Can Saharan Dust Serve as Cloud Nuclei for Boundary-Layer Clouds in South Florida?

- Indicates paper has been withdrawn from meeting
- Indicates an Award Winner
Sunday, 2 February 2014
Hall C3 (The Georgia World Congress Center )
Sara Purdue, Univ. of Miami/RSMAS, Miami, FL; and P. Zuidema

Aerosols have a large influence on global weather and climate patterns, making accurate measurement and model representation of their concentrations very important. Dust in particular is a unique aerosol, in that it is capable of nucleating warm liquid-only clouds and can serve as the nuclei for ice clouds. The Sahara is arguably the world's largest dust source region. In South Florida, Saharan dust events are of particular importance; dust outflows from the Sahara regularly travel across the Atlantic, reaching Florida primarily during the three month period from June to August.
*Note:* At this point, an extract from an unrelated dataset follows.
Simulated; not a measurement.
{"step": "Ru(C6H6)* → Ru* + C6H6*", "abbreviations": {"C6H6": "benzene, C6H6"}, "face": "Ru(10-11)", "about": "Part of a network of reactions for the thermal atomic layer deposition of Ru on itself. The slab was cut from the crystal at rev-vdW-DF2's lattice (a = 2.711, c = 4.276 Å), and is 6.5 Å thick, with its lowest 50% of atoms held. In rev-vdW-DF2 its surface energy is 10% above that of the lowest face that was tried, (0001). In rev-vdW-DF2's tests of this slab with Cl, CO and an adatom, a finer k-mesh than the energies' moved an energy of adsorption by up to 0.02 eV (1.0%), a wider cell (where the site was the same) by 0.008 eV (0.4%), and more held layers by 0.09 eV (4.8%), where the percentages are of those energies' mean size.", "method": "Plane-wave PAW DFT in our DFT code. rev-vdW-DF2 made the structures and vibrations, from starts that learned potentials proposed, and r²SCAN+rVV10, optB88-vdW and RPBE are single points on those structures. optB88-vdW is close kin to rev-vdW-DF2, so their agreement shows little, and RPBE has no dispersion, so it binds large fragments too weakly. A star marks what is adsorbed. Each fragment is alone in its cell on a clean face, where a film that grows is crowded and rough. Energies are electronic, with no zero-point energy unless they say so. The slab is Ru56, with its lowest 28 atoms held, in a cell of 0.93 nm² by 25 Å, with a dipole correction. Its k-mesh is 2×2 shifted for structures and 3×3 for energies, which are extrapolated from a Gaussian smearing of 0.2 eV. Each energy had a search for lower electronic states. rev-vdW-DF2's also tested for a magnet, and the other methods have spin only where it found one. Reactants and products are each at their lowest found, and apart, from runs that aren't among those timed here. Atoms count as bonded within 1.22 times the sum of their covalent radii plus 0.1 Å, and hollows of different stacking aren't told apart.", "search": "The learned potential PET-MAD began 32 scans, and refined the lowest, which it also tried at 24 other places. Another learned potential climbed from 32 copies of the lowest tops. DFT tried 2 of the lowest paths, and a lower one may exist. Moves between sites and conformers are taken to be faster than the step. One calculator jumped between all these structures, which is the likely cause of any warning on its trajectory's energy.", "known_errors": ["Against 15 barriers of small molecules on Ru, Rh, Ir and NiAl, derived from measurements (three are those of functionals that match molecular beams, one of them RPBE), the mean absolute error was 0.41 eV (46% of the mean size) in rev-vdW-DF2, 0.50 (55%) in r²SCAN+rVV10, 0.35 (39%) in optB88-vdW and 0.16 (18%) in RPBE. On average rev-vdW-DF2 put the 7 from the gas 0.56 eV (77%) too low, the 5 splittings on the surface 0.29 eV (31%) too low and the 3 recombinations 0.28 eV (22%) too high. In rev-vdW-DF2, 29 differences between them of over 0.2 eV (0.87 on average) were 58% off, and 86% had the right sign. So rev-vdW-DF2 missed our pass mark (0.2 eV and 25%, with differences under 50% off and 85% right in sign). RPBE met it. Trends between faces are barely tested. No measured case had a halogen, a precursor or a large ligand, or was on Mo or a silicide.", "In all 26 whole reactions that were checked against tabulated enthalpies (of metal halides, carbonyls and RuO₄), all four methods put the way from the gaseous precursor to the film too far uphill, by a mean 1.6 to 1.9 eV a molecule (47% to 57% of the mean size). Their spread doesn't show this error, and how it's shared among the steps is unknown.", "A random 162 steps were searched again on PET-MAD alone, about three times as hard and from another seed. In rev-vdW-DF2 its top was over 0.1 eV lower (about 14% of a typical barrier) in 24, and that much higher in 11. Only 10 of the lower ones were converged saddles that lead to the products, and those were at most 0.5 eV lower.", "As a test of the program alone, VASP made r²SCAN+rVV10 single points on the same structures for 83 steps of smaller fragments without spin. Its barriers differed from our DFT code's by a mean 0.003 eV (0.5% of their mean size), and by at most 0.01."], "outcome": "The top is a saddle that was converged on DFT's forces, with a negative curvature along its mode. DFT relaxations from its two sides gave the structures before and after it. The Ru–C distance is already 2.79 Å in the minimum before this saddle, which is past what counts as a bond. ", "top_above_the_reactants_eV": {"rev-vdW-DF2": 0.18, "r²SCAN+rVV10": 0.24, "optB88-vdW": 0.12, "RPBE": 0.16, "range": "0.12 eV, 69% of their mean size (0.12 eV without RPBE)"}, "reaction_energy_eV": {"rev-vdW-DF2": -0.4, "r²SCAN+rVV10": -0.41, "optB88-vdW": -0.4, "RPBE": -0.44, "range": "0.04 eV, 10% of their mean size (0.01 eV without RPBE)", "signs": "agree"}, "rates": {"about": "By transition-state theory, at kT/h over the highest in free energy of the top and the two sides, with no tunnelling, diffusion or count of equivalent paths. Where two fragments meet, a constant is per site, and is to be multiplied by both coverages. The adsorbate's atoms vibrate harmonically on a rigid slab, with imaginary modes and those under 50 cm⁻¹ raised to that, which understates the entropy of what is loosely bound.", "°C": [200, 300, 400], "forward": {"rev-vdW-DF2_zero_point_change_to_the_top_eV": 0.02, "rev-vdW-DF2_prefactor_over_the_top_at_300_°C_per_s": "1.0e+13", "log10_rate_constant_per_s": {"rev-vdW-DF2": [10.8, 11.2, 11.5], "r²SCAN+rVV10": [10.2, 10.7, 11.1], "optB88-vdW": [11.4, 11.7, 11.9], "RPBE": [11.1, 11.4, 11.7], "range": [1.2, 1.0, 0.8], "range_without_RPBE": [1.2, 1.0, 0.8]}}, "backward": {"rev-vdW-DF2_zero_point_change_to_the_top_eV": -0.01, "rev-vdW-DF2_prefactor_over_the_top_at_300_°C_per_s": "9.0e+12", "log10_rate_constant_per_s": {"rev-vdW-DF2": [6.8, 7.9, 8.7], "r²SCAN+rVV10": [6.1, 7.4, 8.2], "optB88-vdW": [7.5, 8.5, 9.2], "RPBE": [6.7, 7.8, 8.6], "range": [1.4, 1.1, 1.0], "range_without_RPBE": [1.4, 1.1, 1.0]}}}, "in_rev-vdW-DF2": {"apart": {"Ru(C6H6)*": "Ru to 4 Ru; C to 1 Ru (×5)", "Ru*": "Ru to 4 Ru", "C6H6*": "C to 1 Ru (×4); C to 2 Ru (×2)"}, "along_the_path": {"before": {"eV_against_the_top_on_the_structures_mesh": -0.04, "parting_Ru1–C2_Å": 2.79, "bonded": "Ru to 4 Ru; C to 1 Ru (×6)"}, "top": {"eV_against_the_top_on_the_structures_mesh": 0.0, "parting_Ru1–C2_Å": 3.09, "bonded": "Ru to 4 Ru; C to 1 Ru (×6)"}, "after": {"eV_against_the_top_on_the_structures_mesh": -0.19, "parting_Ru1–C2_Å": 3.79, "bonded": "Ru to 4 Ru; C to 1 Ru (×6)"}}, "at_the_top": {"bonds_to_the_slab_Å": {"Ru1–Ru(s)": [2.4, 2.47, 2.53, 2.56], "C2–Ru(s)": [2.46], "C4–Ru(s)": [2.18], "C6–Ru(s)": [2.39], "C8–Ru(s)": [2.15], "C10–Ru(s)": [2.4], "C12–Ru(s)": [2.15]}, "own_bonds_Å": {"C2–C4": 1.45, "C4–C6": 1.43, "C6–C8": 1.45, "C8–C10": 1.45, "C2–C12": 1.46, "C10–C12": 1.44}, "bader_charge_e": -0.51, "bader_charges_e": {"Ru1": -0.08, "C2": -0.1, "C4": -0.11, "C6": -0.11, "C8": -0.11, "C10": -0.11, "C12": -0.11}, "work_function_eV": {"clean": 5.2, "with_it": 4.06}, "d_band_centre_of_the_bonded_atoms_when_clean_eV": -1.38, "largest_move_of_a_slab_atom_Å": 0.12, "wavenumbers_cm-1": "61i 78 92 98 110 201 269 273 287 445 453 510 540 593 726 731 780 805 846 864 879 910 930 983 1047 1088 1110 1255 1316 1342 1357 1381 1407 2801 2927 2978 3034 3049 3094", "structure_Å": "Ru1 0.00 0.00 1.51; C2 1.59 2.61 1.97; H3 1.06 1.81 2.52; C4 0.87 3.87 1.88; H5 -0.20 3.87 2.15; C6 1.57 5.12 1.90; H7 0.99 6.03 2.11; C8 3.01 5.17 2.09; H9 3.43 6.03 2.61; C10 3.73 3.91 2.14; H11 4.76 3.93 2.50; C12 3.03 2.65 2.13; H13 3.52 1.79 2.59; Ru(s) 1.29 1.44 -0.17; Ru(s) 1.28 -1.31 -0.23; Ru(s) -1.35 1.47 0.06; Ru(s) -1.34 -1.36 0.06; Ru(s) 1.27 4.13 -0.25; Ru(s) 3.59 5.49 0.05; Ru(s) 3.61 2.72 0.06"}}, "run_times": ["a search for a fragment's poses with the learned potential PET-MAD (69 atoms): 784 s on 16 vCPUs (Intel Xeon).", "a search for a step's saddles with the learned potential PET-MAD (69 atoms): 1,705 s on 16 vCPUs (AMD EPYC).", "rev-vdW-DF2 search for a saddle and its ends in our DFT code, with the learned potential PET-MAD choosing the steps, 6 runs (69 atoms): 331 to 966 s each on 16 vCPUs (AMD EPYC, Intel Xeon).", "rev-vdW-DF2 relaxation of a slab in our DFT code (56 atoms): 27 s on 16 vCPUs (AMD EPYC).", "rev-vdW-DF2 single point on a slab in our DFT code, with a search for lower electronic states, 3 runs (56 to 69 atoms): 19 to 386 s each on 16 vCPUs (AMD EPYC).", "r²SCAN+rVV10 single point on a slab in our DFT code, with a search for lower electronic states, 2 runs (56 to 69 atoms): 107 to 199 s each on 16 vCPUs (AMD EPYC).", "optB88-vdW single point on a slab in our DFT code, with a search for lower electronic states, 2 runs (56 to 69 atoms): 48 to 68 s each on 16 vCPUs (AMD EPYC, Intel Xeon).", "RPBE single point on a slab in our DFT code, with a search for lower electronic states, 2 runs (56 to 69 atoms): 29 to 123 s each on 16 vCPUs (AMD EPYC, Intel Xeon).", "searches for saddles and their ends with a learned potential, and not DFT (69 atoms): 27 s on one shared H100.", "rev-vdW-DF2 force constants of an adsorbate by finite differences in our DFT code, 3 runs (69 atoms): 281 to 802 s each on 16 vCPUs (AMD EPYC, Intel Xeon)."]}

By the time the Saharan dust reaches Florida, the dust has descended to overlie the marine boundary layer. Satellite-derived aerosol optical depths are often used within aerosol-cloud interaction studies, but it is less clear if this is appropriate for dust layers because the dust layers can be elevated and may not be vertically collocated with the cloud layers. South Florida's CAROb (Cloud-Aerosol-Rain-Observatory) has been recording cloud condensation nuclei (CCN) counts on the surface, along with depolarization lidar measurements since 2011. These measurements have been used in part to observe and analyze dust events during the summers of 2012 and 2013. The purpose of this project is to assess if, when dust is present overhead, the presence of dust can also be detected within the boundary layer, as elevated CCN measurements at the surface. If so, this indicates that the dust can affect the boundary layer clouds. The project focuses on three time periods in particular when dust was observed above South Florida, and compares them to the more pristine time periods before and after the dust episodes. Back trajectories and space based lidar help assess the descent of the dust layers as they traveled across the Atlantic.